Reinventing Gravity, with Professor John Moffat
27 Nov, 2009
Something is wrong with gravity!
Einstein’s relativity and the theory of quantum mechanics are fundamentally incompatible, which has prompted the last 30 years of work in string theory and quantum gravity. However, John Moffat has identify a bigger problem: not only does Einstein’s theory not work in the world of the very small but it does not seem to work in the world of the very large either.
Moffat has developed a modified theory of gravity, or MOG, that can explain the behavior of our universe as well as Einstein’s, without resorting to dubious, yet long-claimed excuse for the existence of invisible “dark matter”. As John Barrow of the University of Cambridge asserts, the simplicity of Moffat’s model demands that physicist take this daring new theory seriously.
John Moffat is a Professor Emeritus in physics at the University of Toronto. He is also an adjunct professor in physics at the University of Waterloo and a resident affiliate member of the prestigious Perimeter Institute of Theoretical Physics.

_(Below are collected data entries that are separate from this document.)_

{"formula": "InGa3N2As2", "sg": "P3m1", "case": "(11-20) surface, 3.6 Å film", "xc": "HSE06", "VBM depth below vacuum [eV]": 5.87}
{"formula": "Ga2Se3", "sg": "C2/m", "case": "sheet, 2 layers", "xc": "HSE06+D3(BJ)", "VBM depth below vacuum [eV]": 5.71}
{"formula": "Rb2LiRhBr6", "sg": "P-3m1, no. 164", "case": "(11-20) slab, 7.3-Å-thick slab", "xc": "PBEsol", "VBM depth below vacuum [eV]": 5.61}
{"formula": "CsYbS2", "sg": "R-3m, no. 166", "case": "(11-20) slab, 4.0-Å-thick slab", "xc": "HSE12s", "remark": "4f levels left out", "VBM depth below vacuum [eV]": 5.67}
{"formula": "Li2AcBS4", "sg": "I-42m, no. 121", "case": "(100) slab, 15.8-Å-thick slab", "xc": "MS0", "VBM depth below vacuum [eV]": 6.25}
{"formula": "Rb2CdCl2Br2", "sg": "I4/mmm, no. 139", "case": "(100) slab, 10.4-Å-thick slab", "xc": "BEEF-vdW", "VBM depth below vacuum [eV]": 6.31}
{"formula": "GeO2", "sg": "Pnma, no. 62", "case": "(100) slab, 9.7-Å-thick slab", "xc": "PBEsol", "VBM depth below vacuum [eV]": 7.01}
{"formula": "LuH2O2Cl", "sg": "P21/m", "case": "(010) surface, 5.2 Å film", "xc": "optB88-vdW", "VBM depth below vacuum [eV]": 7.38}
{"formula": "Tl2ZnF4", "sg": "I4/mmm", "case": "(001) surface, 13.8 Å film", "xc": "PBEsol", "VBM depth below vacuum [eV]": 6.00}
{"formula": "BaZnTiSe4", "case": "thin film exposing the (100) face, thickness ≈ 12 Å, indices referred to the ordered cell", "xc": "TM", "VBM depth below vacuum [eV]": 5.84}
{"formula": "CoSI", "sg": "C2/m", "case": "sheet, 1 layer", "xc": "LDA", "VBM depth below vacuum [eV]": 5.12}
{"formula": "CsHO", "sg": "Pnma", "case": "(100) surface, 6.6 Å film", "xc": "PBEsol", "VBM depth below vacuum [eV]": 3.54}
{"formula": "WMo2S5Te", "sg": "Cm, no. 8", "case": "atomically thin sheet, number of layers: 1", "xc": "rVV10", "remark": "doubtful", "VBM depth below vacuum [eV]": 5.32}
{"formula": "In6TeS2Se3", "case": "sheet", "xc": "r2SCAN", "remark": "doubtful", "VBM depth below vacuum [eV]": 6.05}
{"formula": "In2S3", "case": "atomically thin sheet", "xc": "LDA", "VBM depth below vacuum [eV]": 6.87}
{"formula": "SrHOI", "sg": "P6_3mc, no. 186", "case": "(11-20) slab, 6.3-Å-thick slab", "xc": "r2SCAN+D4", "VBM depth below vacuum [eV]": 6.04}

He is best known for his work on Nonsymmetric Gravitational Theory.
This lecture is CFI’s contribution to the International Year of Astronomy, which is a global effort initiated by the International Astronomical Union (IAU) and UNESCO to help the citizens of the world rediscover their place in the Universe through the day -and night- time sky, and thereby engage a personal sense of wonder and discovery.